- _PROBLEM_
Tell me how many lines in the data below hold the string "substituting", and say nothing else.

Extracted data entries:

>>>

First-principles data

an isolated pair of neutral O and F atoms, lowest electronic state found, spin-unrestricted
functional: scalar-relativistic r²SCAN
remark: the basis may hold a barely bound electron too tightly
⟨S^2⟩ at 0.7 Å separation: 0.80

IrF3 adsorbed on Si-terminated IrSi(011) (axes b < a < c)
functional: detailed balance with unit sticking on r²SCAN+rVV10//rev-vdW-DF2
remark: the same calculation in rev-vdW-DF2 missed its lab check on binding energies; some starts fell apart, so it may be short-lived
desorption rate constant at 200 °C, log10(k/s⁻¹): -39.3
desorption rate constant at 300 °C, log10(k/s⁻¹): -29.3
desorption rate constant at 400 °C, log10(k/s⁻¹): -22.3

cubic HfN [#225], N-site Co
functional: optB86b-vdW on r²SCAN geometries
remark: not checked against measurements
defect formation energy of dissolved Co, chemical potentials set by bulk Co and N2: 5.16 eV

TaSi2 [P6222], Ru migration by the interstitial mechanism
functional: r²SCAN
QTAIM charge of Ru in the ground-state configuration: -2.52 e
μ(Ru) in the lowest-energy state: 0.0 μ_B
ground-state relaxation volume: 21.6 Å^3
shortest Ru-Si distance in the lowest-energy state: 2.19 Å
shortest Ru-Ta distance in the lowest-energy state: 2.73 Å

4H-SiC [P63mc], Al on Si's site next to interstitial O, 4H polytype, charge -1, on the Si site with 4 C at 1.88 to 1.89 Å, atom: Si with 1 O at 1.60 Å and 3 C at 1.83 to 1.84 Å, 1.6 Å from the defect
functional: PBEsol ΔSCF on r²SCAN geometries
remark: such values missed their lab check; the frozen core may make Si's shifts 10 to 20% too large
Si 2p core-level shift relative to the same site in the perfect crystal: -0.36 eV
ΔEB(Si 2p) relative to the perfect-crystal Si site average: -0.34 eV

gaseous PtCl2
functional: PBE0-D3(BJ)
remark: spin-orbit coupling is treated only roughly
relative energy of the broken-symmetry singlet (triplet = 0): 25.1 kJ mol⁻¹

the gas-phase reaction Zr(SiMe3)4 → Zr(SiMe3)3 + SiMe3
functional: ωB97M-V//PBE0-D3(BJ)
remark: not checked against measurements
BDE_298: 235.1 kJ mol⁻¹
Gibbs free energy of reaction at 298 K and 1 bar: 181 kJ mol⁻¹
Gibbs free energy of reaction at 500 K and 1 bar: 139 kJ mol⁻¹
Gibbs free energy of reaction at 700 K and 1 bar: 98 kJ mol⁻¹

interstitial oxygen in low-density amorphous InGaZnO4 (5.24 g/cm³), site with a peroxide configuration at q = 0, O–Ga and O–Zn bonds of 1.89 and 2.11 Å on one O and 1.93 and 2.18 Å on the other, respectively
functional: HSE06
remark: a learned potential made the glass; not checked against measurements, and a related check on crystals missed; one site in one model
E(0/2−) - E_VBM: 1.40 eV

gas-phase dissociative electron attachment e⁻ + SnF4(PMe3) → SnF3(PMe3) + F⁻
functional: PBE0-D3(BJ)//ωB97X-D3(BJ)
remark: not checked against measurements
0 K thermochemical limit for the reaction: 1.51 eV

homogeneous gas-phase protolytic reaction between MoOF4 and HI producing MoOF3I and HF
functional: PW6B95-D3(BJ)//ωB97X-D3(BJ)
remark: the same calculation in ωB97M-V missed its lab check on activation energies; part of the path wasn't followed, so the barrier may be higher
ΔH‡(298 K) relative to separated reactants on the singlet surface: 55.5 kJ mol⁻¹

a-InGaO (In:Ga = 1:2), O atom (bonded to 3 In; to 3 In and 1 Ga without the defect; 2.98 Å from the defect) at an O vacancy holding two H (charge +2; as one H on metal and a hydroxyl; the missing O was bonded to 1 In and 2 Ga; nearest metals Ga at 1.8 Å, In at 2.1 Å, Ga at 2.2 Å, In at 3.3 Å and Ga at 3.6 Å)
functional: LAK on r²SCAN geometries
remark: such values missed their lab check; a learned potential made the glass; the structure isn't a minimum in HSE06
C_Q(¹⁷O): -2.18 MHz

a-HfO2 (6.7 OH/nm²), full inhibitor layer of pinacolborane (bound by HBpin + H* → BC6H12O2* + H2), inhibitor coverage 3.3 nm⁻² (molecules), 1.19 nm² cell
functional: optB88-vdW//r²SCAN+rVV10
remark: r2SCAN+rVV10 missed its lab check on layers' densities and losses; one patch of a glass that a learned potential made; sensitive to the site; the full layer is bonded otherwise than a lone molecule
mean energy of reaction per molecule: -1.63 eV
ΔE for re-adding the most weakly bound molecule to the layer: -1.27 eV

<<<
>>>

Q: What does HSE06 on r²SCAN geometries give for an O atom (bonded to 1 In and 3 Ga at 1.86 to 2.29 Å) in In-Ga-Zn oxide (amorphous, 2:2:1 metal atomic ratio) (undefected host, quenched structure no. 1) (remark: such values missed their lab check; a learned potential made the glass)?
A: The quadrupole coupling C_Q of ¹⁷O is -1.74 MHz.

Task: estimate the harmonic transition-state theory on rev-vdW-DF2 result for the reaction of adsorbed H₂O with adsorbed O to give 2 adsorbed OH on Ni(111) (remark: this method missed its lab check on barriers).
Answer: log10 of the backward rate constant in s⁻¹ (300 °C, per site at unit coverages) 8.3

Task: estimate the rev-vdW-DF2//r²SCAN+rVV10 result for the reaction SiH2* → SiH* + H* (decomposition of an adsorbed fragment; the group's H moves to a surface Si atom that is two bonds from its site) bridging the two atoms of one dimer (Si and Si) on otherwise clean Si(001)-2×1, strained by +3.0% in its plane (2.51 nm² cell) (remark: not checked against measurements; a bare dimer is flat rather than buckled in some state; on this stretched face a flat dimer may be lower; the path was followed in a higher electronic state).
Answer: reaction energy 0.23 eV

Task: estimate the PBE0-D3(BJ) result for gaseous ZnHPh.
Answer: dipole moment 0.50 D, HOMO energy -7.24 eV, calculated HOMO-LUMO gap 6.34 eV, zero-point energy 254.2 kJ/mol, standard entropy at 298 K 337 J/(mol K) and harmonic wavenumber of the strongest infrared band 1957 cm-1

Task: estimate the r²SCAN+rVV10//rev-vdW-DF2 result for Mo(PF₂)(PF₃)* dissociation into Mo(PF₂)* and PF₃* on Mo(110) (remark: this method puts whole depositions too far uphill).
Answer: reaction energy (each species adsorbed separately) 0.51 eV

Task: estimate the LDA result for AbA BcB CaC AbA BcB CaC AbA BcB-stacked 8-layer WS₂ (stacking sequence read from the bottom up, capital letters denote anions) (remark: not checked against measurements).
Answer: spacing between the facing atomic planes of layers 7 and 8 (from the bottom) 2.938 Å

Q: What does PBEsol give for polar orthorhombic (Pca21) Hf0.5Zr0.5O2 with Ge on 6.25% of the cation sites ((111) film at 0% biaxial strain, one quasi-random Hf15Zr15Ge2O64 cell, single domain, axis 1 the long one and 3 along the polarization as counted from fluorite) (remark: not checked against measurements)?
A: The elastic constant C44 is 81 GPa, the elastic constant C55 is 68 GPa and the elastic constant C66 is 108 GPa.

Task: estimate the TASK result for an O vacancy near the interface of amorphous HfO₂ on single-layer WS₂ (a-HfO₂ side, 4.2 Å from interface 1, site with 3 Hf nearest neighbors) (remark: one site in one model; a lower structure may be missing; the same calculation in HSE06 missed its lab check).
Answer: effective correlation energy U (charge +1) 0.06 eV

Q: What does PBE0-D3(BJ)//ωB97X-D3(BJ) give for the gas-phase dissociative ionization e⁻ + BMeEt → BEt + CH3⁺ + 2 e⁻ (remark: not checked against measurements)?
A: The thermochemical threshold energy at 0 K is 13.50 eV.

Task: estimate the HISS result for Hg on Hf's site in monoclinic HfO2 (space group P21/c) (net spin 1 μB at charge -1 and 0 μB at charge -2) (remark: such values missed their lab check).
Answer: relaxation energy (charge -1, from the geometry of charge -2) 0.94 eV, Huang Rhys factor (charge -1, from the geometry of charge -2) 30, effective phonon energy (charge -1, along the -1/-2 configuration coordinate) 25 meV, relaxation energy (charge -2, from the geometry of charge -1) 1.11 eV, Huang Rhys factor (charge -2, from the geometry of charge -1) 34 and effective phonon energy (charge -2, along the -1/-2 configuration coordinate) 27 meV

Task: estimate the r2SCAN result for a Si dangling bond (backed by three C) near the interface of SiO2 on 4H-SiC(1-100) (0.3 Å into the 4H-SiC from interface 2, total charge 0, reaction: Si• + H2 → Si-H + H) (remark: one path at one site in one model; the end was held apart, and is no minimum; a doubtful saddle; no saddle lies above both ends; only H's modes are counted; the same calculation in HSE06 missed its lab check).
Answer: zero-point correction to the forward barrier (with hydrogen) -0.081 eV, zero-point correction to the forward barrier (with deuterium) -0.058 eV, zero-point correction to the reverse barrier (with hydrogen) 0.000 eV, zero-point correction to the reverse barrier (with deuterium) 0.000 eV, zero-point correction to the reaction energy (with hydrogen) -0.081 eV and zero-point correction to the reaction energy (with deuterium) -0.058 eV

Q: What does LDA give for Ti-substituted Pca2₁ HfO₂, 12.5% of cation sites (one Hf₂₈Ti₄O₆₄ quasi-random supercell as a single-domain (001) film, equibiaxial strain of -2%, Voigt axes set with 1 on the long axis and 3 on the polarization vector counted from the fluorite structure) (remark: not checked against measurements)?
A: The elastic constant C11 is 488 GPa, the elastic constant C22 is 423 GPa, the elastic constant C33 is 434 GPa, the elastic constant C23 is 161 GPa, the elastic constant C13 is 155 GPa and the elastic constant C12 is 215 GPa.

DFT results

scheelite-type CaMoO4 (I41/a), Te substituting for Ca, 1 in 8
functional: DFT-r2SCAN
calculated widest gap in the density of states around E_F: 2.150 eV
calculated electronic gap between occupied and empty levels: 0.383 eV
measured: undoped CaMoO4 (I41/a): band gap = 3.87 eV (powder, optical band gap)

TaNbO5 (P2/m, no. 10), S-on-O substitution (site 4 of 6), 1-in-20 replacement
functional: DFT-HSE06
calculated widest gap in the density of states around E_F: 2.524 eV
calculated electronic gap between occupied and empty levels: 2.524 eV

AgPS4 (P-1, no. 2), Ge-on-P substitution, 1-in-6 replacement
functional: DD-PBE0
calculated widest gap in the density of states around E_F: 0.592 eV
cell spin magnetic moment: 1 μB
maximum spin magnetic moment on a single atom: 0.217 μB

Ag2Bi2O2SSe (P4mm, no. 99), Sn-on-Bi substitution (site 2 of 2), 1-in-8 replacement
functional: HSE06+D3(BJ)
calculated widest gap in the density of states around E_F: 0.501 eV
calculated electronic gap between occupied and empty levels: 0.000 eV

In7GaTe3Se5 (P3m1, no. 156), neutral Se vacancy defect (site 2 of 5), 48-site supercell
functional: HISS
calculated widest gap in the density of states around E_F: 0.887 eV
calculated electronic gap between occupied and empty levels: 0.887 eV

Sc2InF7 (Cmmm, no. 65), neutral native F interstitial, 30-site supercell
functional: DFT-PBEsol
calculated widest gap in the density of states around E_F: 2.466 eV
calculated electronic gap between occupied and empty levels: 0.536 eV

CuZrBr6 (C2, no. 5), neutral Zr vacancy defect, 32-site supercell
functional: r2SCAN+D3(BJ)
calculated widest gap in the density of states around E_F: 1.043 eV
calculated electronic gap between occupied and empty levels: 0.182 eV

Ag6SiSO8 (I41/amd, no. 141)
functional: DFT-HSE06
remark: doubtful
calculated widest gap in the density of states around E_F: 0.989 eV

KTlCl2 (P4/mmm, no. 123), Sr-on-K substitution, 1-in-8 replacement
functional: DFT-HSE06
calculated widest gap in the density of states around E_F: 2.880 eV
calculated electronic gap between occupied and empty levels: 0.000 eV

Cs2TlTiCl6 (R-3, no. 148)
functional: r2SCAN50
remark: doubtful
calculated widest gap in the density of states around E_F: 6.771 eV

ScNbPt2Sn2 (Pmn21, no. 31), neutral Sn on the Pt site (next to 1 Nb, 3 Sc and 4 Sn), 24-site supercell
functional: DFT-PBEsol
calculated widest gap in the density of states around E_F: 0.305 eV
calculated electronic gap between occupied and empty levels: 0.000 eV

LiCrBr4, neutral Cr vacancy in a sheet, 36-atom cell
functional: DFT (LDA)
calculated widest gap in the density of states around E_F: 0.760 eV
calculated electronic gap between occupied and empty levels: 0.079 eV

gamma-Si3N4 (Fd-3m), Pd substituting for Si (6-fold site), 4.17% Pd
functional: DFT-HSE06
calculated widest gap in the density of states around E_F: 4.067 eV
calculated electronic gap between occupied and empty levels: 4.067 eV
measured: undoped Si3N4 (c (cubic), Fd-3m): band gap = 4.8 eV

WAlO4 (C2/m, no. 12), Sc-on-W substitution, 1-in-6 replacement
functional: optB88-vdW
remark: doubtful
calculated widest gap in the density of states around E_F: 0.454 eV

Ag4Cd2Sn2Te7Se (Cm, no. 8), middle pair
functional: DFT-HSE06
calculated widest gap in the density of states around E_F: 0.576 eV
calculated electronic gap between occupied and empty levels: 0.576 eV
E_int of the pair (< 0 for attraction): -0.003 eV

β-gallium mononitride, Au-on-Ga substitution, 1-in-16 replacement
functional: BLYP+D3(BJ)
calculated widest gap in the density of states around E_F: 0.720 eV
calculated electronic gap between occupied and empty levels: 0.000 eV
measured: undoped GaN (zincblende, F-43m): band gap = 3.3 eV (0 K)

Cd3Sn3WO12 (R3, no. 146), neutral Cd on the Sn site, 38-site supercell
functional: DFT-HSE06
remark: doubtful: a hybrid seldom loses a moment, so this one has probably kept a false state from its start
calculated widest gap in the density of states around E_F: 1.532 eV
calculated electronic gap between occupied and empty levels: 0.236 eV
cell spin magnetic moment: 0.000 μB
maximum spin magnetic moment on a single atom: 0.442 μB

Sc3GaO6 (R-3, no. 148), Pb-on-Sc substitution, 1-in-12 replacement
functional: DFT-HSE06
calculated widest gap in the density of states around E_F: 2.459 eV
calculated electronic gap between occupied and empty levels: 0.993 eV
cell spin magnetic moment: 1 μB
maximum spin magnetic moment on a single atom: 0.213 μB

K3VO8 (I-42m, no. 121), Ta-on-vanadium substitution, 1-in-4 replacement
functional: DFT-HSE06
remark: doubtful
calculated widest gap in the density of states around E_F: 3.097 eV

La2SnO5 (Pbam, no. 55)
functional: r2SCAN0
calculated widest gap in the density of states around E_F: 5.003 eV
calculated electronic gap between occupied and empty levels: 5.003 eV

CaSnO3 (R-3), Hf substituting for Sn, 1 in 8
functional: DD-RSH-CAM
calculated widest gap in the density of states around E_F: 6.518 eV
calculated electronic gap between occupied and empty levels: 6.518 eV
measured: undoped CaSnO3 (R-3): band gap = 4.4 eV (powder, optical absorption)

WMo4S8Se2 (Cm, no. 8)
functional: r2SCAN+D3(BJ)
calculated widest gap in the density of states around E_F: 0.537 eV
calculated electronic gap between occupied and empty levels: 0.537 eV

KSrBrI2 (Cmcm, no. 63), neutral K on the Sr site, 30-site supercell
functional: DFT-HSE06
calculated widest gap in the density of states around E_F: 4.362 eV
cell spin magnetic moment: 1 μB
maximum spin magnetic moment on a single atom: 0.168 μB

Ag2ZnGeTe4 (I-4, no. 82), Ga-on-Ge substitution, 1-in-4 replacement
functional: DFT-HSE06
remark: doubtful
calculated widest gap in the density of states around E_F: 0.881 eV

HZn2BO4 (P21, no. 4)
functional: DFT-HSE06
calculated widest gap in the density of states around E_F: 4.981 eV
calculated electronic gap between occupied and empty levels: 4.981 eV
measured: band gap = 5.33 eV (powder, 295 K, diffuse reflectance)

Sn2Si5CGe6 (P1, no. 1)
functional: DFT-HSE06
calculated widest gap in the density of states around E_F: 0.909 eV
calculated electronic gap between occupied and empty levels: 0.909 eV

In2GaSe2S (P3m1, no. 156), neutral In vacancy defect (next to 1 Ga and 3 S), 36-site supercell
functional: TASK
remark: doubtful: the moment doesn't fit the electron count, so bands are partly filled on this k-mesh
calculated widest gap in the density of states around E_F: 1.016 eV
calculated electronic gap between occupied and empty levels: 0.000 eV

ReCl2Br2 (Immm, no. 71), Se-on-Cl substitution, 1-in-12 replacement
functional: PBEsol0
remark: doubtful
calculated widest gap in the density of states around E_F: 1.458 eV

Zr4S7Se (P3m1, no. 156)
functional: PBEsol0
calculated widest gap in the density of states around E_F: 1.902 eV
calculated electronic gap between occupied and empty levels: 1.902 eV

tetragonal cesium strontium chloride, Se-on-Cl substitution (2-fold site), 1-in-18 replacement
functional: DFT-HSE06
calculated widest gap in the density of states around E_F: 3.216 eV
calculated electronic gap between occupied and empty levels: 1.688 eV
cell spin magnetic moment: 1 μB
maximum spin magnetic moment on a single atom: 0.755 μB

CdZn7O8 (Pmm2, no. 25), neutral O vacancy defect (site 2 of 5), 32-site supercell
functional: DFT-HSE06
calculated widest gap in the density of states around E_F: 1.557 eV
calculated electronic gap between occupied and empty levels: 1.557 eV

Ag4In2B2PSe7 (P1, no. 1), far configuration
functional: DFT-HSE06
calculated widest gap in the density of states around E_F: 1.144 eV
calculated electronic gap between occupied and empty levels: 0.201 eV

<<<

- _REPLY TO THE EXERCISE_
3